Lee Cronin’s The Mummy is the latest attempt by Hollywood to keep one of its foundational horror figures alive. Blumhouse and Warner Bros. have decided this latest iteration will be a full-on body horror involving a resurrected dead child, courtesy of the guy who made the surprisingly solid (and deeply gnarly) Evil Dead Rise. The original mummy movie, released in 1932, was a pre-Code supernatural title that arose as part of Universal’s Monsters franchise. Unlike Dracula and Frankenstein, The Mummy was not adapted from pre-existing material, but inspired by the era’s fascination with ancient Egypt and discovery of Tutankhamun’s tomb a decade prior.
Since then, the various remakes and re-imaginings of The Mummy have largely stuck to the basic narrative—white people accidentally unleash a curse and a mummy rises from the dead—but have to choose between a more horror-oriented focus or an adventure one (see Stephen Sommers’ popular trilogy and Tom Cruise’s failed entry into the Dark Universe). This might explain why there are so few mummy movies compared to its other undead contemporaries. One exception is the 1959 film from the stalwarts of British horror, Hammer.
Directed by Terence Fisher and released only a year after their first-ever Dracula movie, Hammer’s The Mummy is an odd duck in their extensive catalogue. It was still early days for the studio, which hadn’t yet fine-tuned its formula (or descended into total tits-and-blood camp as it would by the late ’60s.) Some of this one plays as almost respectable, aiming for prestige more than old-school scares. This is also a more straightforward remake of the Universal movie, where other Hammer films would play around more liberally with public domain material or British horror tropes (although it borrows as much from the oft-forgotten sequels as it does the original.) But it does feature two of the most defining stars of Hammer in the leading roles: the legends Christopher Lee and Peter Cushing.
The film opens in Egypt, with father and son archaeologists Stephen and John Banning (Felix Aylmer and Cushing) searching for the tomb of Princess Ananka, the high priestess of the god Karnak.
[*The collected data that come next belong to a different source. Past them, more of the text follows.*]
Simulation summary

With DFT (r2SCAN), we obtain for a neutral C vacancy in a sheet of CBiO3 (40-atom cell, from the pure elements) (remark: doubtful) a formation energy of 8.51 eV.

With DFT (PBEsol), we obtain for rhombohedral Na3H6TaO7 in R3 (+2.4% biaxial strain in the (0001) plane, other dimensions held) a conduction-band effective mass of 0.54 m_e.
With HSE06@PBE, we obtain for cubic perovskite yttrium monoaluminate (at 15 GPa) a calculated min. direct gap of 5.422 eV.
Calculations on Mn2V2GeSi in P4mm with DFT (PBEsol) (remark: not the ground state) yield a mean atomic volume of 12.7 Å3/atom.
Calculations on cubic CeLaCu4 in F-43m with DFT (PBEsol) yield an E_form of -0.03 eV atom⁻¹.
Calculations on trigonal SnZnO2 in P3m1 with DFT (PBE) (remark: without LO-TO splitting) yield an ω_max(Γ) of 478 cm⁻¹.
With PBE+U, we obtain for rhombohedral Ca4VO6 in R-3c a mean atomic volume of 12.8 Å3/atom.
With r2SCAN+rVV10, we obtain for Ta8Nb2B5 in C2/m a N(E) within ~0.4 eV of EF of 0.574 states/eV per atom.
Calculations on hexagonal ordered W0.25Mo0.75Te2 in P-6m2 with rVV10 yield a lattice parameter a of 3.598 Å, a length of lattice vector c of 28.47 Å, a ρ_calc of 7.766 g/cm³ and an average nearest-neighbor distance of 2.766 Å.
Calculations on tetragonal lutetium orthotantalate in P-4m2 with r2SCAN meta-GGA (remark: doubtful) yield a conduction-band effective mass of 0.74 m_e.
Calculations on cubic Sc2Zn3Sb4 in P-43m (at 1 GPa) with DFT (PBE) yield a mean atomic volume of 29.0 Å3/atom.
With DFT (PBE), we obtain for tetragonal YPt2SnP in P4/nmm a N(E) within ~0.2 eV of EF of 0.443 states/eV per atom.
Calculations on tetragonal CaMnAsBi in I4/mmm with PET-OMat-S (machine-learned potential) yield a lowest zone-center optical phonon frequency (negative if imaginary) of 39.68 cm⁻¹.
Fe substituting for Mg in LiNbO3-type MgTiO3 (R3c) (1 in 8) was studied in HSE06 hybrid DFT (remark: doubtful), where its calculated max. energy gap near EF equals 2.155 eV. Experimentally, undoped MgTiO3 (geikielite, R-3) has a band gap of 3.7 eV. Within HSE06 hybrid DFT, a neutral P vacancy (site 2 of 2) in Ga3Al2P2As3 (Cm) (30-atom cell) is found to have a calculated max. energy gap near EF of 0.857 eV and a calculated HOMO-LUMO energy gap ΔEHL of 0.000 eV. Within HSE06 hybrid DFT, a Rh_Ge center in monoclinic In2Ge2O7 (1 in 8) is found to have a calculated max. energy gap near EF of 2.405 eV, a calculated HOMO-LUMO energy gap ΔEHL of 2.405 eV, a net spin magnetisation per cell of 1 μ_B and a largest atomic spin magnetic moment of 0.545 μ_B. Measurements on undoped In2Ge2O7 (C2/m) find a band gap of 4.43 eV. A V_Y[0] center in BaYF5 (P4/mmm, No. 123) (28-atom cell) was studied in GGA-PBEsol, where its calculated max. energy gap near EF equals 6.678 eV and its calculated HOMO-LUMO energy gap ΔEHL equals 0.000 eV.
- stishovite (silicon(IV) oxide) (P4_2/mnm, no. 136): r2SCAN bulk modulus B 312 GPa; vs measured: bulk modulus = 298 GPa (stishovite, isothermal, Birch-Murnaghan fit with K' = 0.7, static compression X-ray diffraction)
- InAlMo2O8 (P-3m1, no. 164): vdW-DF2 bulk modulus B 47 GPa
- TaMoN (P4/nmm): PBEsol bulk modulus B 329 GPa
- anti-Ruddlesden-Popper Ca4P2O: r2SCAN bulk modulus B 67 GPa
- Ti3AuAl2 (P4/mmm, no. 123): optPBE-vdW bulk modulus B 120 GPa
- gallium orthoniobate (F-43m, no. 216): WC bulk modulus B 87 GPa
- Ag2GaBSSe3 (P1): PET-OMat-S (machine-learned potential) bulk modulus B 58 GPa
- Rb2Li4PSb (Pmm2, no. 25): HISS+SOC bulk modulus B 20 GPa
- InGa5Sb6 (P3m1): MACE-MPA-0+D3(BJ) (machine-learned potential) bulk modulus B 52 GPa
- CaPbTi2O6 (Pmm2, no. 25): MACE-MPA-0 (machine-learned potential) bulk modulus B 78 GPa
- BaGa2As2 (R-3m, no. 166): MACE-MPA-0 (machine-learned potential) bulk modulus B 43 GPa
- LaAgO (P4/nmm, no. 129): LDA bulk modulus B 74 GPa
- KTlO2 (P-3m1, no. 164): SevenNet-0 (machine-learned potential) bulk modulus B 68 GPa
- LaCu2Al3 (P6/mmm, no. 191): PET-OMat-S (machine-learned potential) bulk modulus B 88 GPa
- CaAgLaGa (F-43m, no. 216): PBEsol bulk modulus B 53 GPa
- Ga3BNSb3 (Amm2, no. 38): r2SCAN bulk modulus B 74 GPa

Simulation summary

Formula & Symmetry & System & Functional & Remark & Electron effective mass m* [mₑ] & experiment \\
\hline
cubic ZrSrO$_{3}$ & Pm$\bar{3}$m & - & PBE & - & 0.51 & - \\
In$_{3}$ScO$_{6}$ & P$\bar{3}$m1 & - & mBJ & - & 0.38 & - \\
K$_{2}$SeBr$_{6}$ & Fm$\bar{3}$m & +1% uniaxial strain parallel to [110] & LDA & doubtful & 0.26 & - \\
3C-SiC & - & +0.5% isotropic strain within the (001) plane & PBEsol & - & 0.29 & unstrained SiC (zincblende, F-43m): electron mass 0.31 m_e \\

W replacing Hf (WHf) in monoclinic hafnia (P2_1/c, No. 14) (charge -2, spin 1, about C1 symmetry, nucleus: Hf with 7 O at 2.01 to 2.27 Å, 3.19 Å from the atom with the most spin) was studied in DD-PBE0 on HSE06 geometries (remark: hardly checked against measurements for such a metal; this charge is never the stable one; the isotropic part lacks core polarization), where its isotropic ¹⁷⁷Hf hyperfine coupling a equals 10.8 MHz and its axial ¹⁷⁷Hf hyperfine coupling b (A∥ = a + 2b) equals 0.28 MHz.

Within r2SCAN on HSE06 geometries, the O self-interstitial (O_i) in HZO (Pc, No. 7) (polar orthorhombic phase, Hf and Zr in alternate (001) planes, charge +1, spin 1/2, about C1 symmetry, nucleus: Hf with 7 O at 2.04 to 2.22 Å, 2.14 Å from the atom with the most spin) (remark: this charge is never the stable one; the isotropic part lacks core polarization) is found to have an isotropic ¹⁷⁷Hf hyperfine coupling a of -4.42 MHz and an axial ¹⁷⁷Hf hyperfine coupling b (A∥ = a + 2b) of 0.60 MHz.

Computed values

Within r2SCAN+D3(BJ)-ATM, Na3Tl2InO6 in C2/m is found to have a cell volume per atom of 12.9 Å3/atom. Within OFR2, ordered Ti3ZnAl0.5In1.5 in I4mm is found to have a cell volume per atom of 16.9 Å3/atom. Within DFT (PBEsol), AgInY2 in P4/mmm is found to have a cell volume per atom of 24.3 Å3/atom. Cu2Zn3 in P-3m1 was studied in rSCAN, where its cell volume per atom equals 14.2 Å3/atom. AgAu2Cu in P4/mmm was studied in DFT (r2SCAN), where its cell volume per atom equals 15.9 Å3/atom. Co2FeIr6Zr3 in C2/m was studied in hybrid DFT (HSE06) (remark: not the ground state; doubtful: the cell isn't fully relaxed), where its cell volume per atom equals 15.3 Å3/atom. AuC2Na in P4/mmm was studied in hybrid DFT (HSE06), where its cell volume per atom equals 18.8 Å3/atom. Within vdW-DF-C09, As3Ga4N in Cm is found to have a cell volume per atom of 20.0 Å3/atom. MoNbW4 in C2/m (under uniaxial strain of +1.5% in the [010] direction) was studied in WC, where its cell volume per atom equals 16.1 Å3/atom. HgPb2Sn2Te5 in Cm was studied in PET-MAD-S 1.6 (machine-learned potential), where its cell volume per atom equals 34.1 Å3/atom. AuPd in P-6m2 was studied in HSE12, where its cell volume per atom equals 16.3 Å3/atom. Within r2SCAN+SOC, Ru2VZn in P4/mmm (at 8 GPa) is found to have a cell volume per atom of 12.9 Å3/atom. Within optB86b-vdW, Mg2O3Sr in Immm is found to have a cell volume per atom of 12.3 Å3/atom. Within PET-MAD-S 1.6 (machine-learned potential), PdTa4 in I4/mmm is found to have a cell volume per atom of 17.4 Å3/atom. Within rVV10, FeHCl6 in C2/m (at 2 GPa) is found to have a cell volume per atom of 19.2 Å3/atom. ReS3SeW in P3m1 was studied in HSE06+D3(BJ), where its cell volume per atom equals 17.0 Å3/atom. Within MS-B86bl, CaCuGaLa in F-43m is found to have a cell volume per atom of 24.9 Å3/atom. Al3Ga3InP7 in R3m was studied in DFT (PBEsol), where its cell volume per atom equals 21.0 Å3/atom. In3Pt2 in C2/m was studied in HSEsol, where its cell volume per atom equals 19.5 Å3/atom. Within rigid-ion Morse (force field), rock salt CaO ((111) biaxial strain, ε = -0.8%) is found to have a cell volume per atom of 13.5 Å3/atom. Experiment gives unstrained CaO (Fm-3m) a volume of 13.92 Å³/atom (298 K, diffraction). Al2S3 in R-3 was studied in DFT (PBEsol), where its cell volume per atom equals 17.5 Å3/atom. Within HSE12s, PbV5 in Cmmm is found to have a cell volume per atom of 14.5 Å3/atom. CaIr6LaTi4 in I4/mmm was studied in hybrid DFT (HSE06), where its cell volume per atom equals 16.7 Å3/atom. ordered Ge0.25Si0.75 in R3m was studied in DFT (PBEsol), where its cell volume per atom equals 20.6 Å3/atom.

Inside the tomb, Stephen falls into a catatonic state, unable to detail what he has seen. Three years later, back in England, Stephen comes out of his stupor to warn his son. He accidentally revived the corpse of Kharis (Lee), the high priest of Karnak, and he’s out for revenge against everyone who desecrated Ananka’s tomb.
While The Mummy is technically horror, it’s more interested in creating an unnerving atmosphere than anything especially scare-focused. There’s a melancholic quality to its portrait of the vengeful but lovestruck mummy who silently trudges through England on his quest for revenge. Being undead is a true curse here. Kharis’s revival, raised from the dead from a bog, seems pained and undesired from its subject, who spends most of the film looking as though the flesh and bandages are rotting from his body. It makes him one of the gnarlier mummies in this genre, and easily the one for whom death seems the preferable option.

The movie is fascinated by ancient Egypt, albeit with the fetishistic gaze that is an unfortunate hallmark of most mummy movies, turning it into a place of equal parts exotic mysticism and murderous malice. That gaze did give the Hammer production team the opportunity to create some of its most lavish set and prop design. While the limited budget isn’t hidden (is it a Hammer movie if it doesn’t look somewhat cheap?), the flashbacks to Ananka’s funeral are resplendent with colorful details.
Really, the film seems to exist largely for this extended flashback, where the death rites of Ananka are shown with abundant attention from Fisher’s camera. It takes up a sizeable chunk of a slim 88-minute run time, which is already not overladen with plot. It certainly looks great, full of vibrancy in a way that many films of this type eschew (there’s not a single use of the tedious “hazy Arab desert” color palette that Hollywood has become so dependent on whenever it sets a movie in these locales). One can hardly blame Hammer for preferring a sound-set version of Egypt to yet another English country manor, but when the action does return to the main setting, the narrative feels less enthused. And it all ends with one of the most rushed conclusions the studio ever wrote.
Despite the white people approach to it all, and a ton of brownface, there is a fascinatingly anti-colonialist strain, as the invading archaeologists are slammed for their eagerness to raid another country’s precious history to stick in a dusty museum thousands of miles away. It’s a shame The Mummy didn’t lean into this aspect more, although that may have been too much to ask for a British film from the ‘50s. In fairness, it’s also an issue that no non-Egyptian-made mummy film before or since has confronted. For all of the genre’s fun and derring-do, it’s still rooted in colonialist claptrap.
While Hammer instantly made Dracula their own thanks to Lee’s brooding performance and a technicolor focus on blood and sensuality that the vampire genre had been sorely missing, their mummy movies never felt as fully formed. The Mummy is still the kind of enjoyable tosh the studio was so skilled at, but with style taking over substance, its potential was always rather limited.
“The Mummy” is available for digital rental or purchase.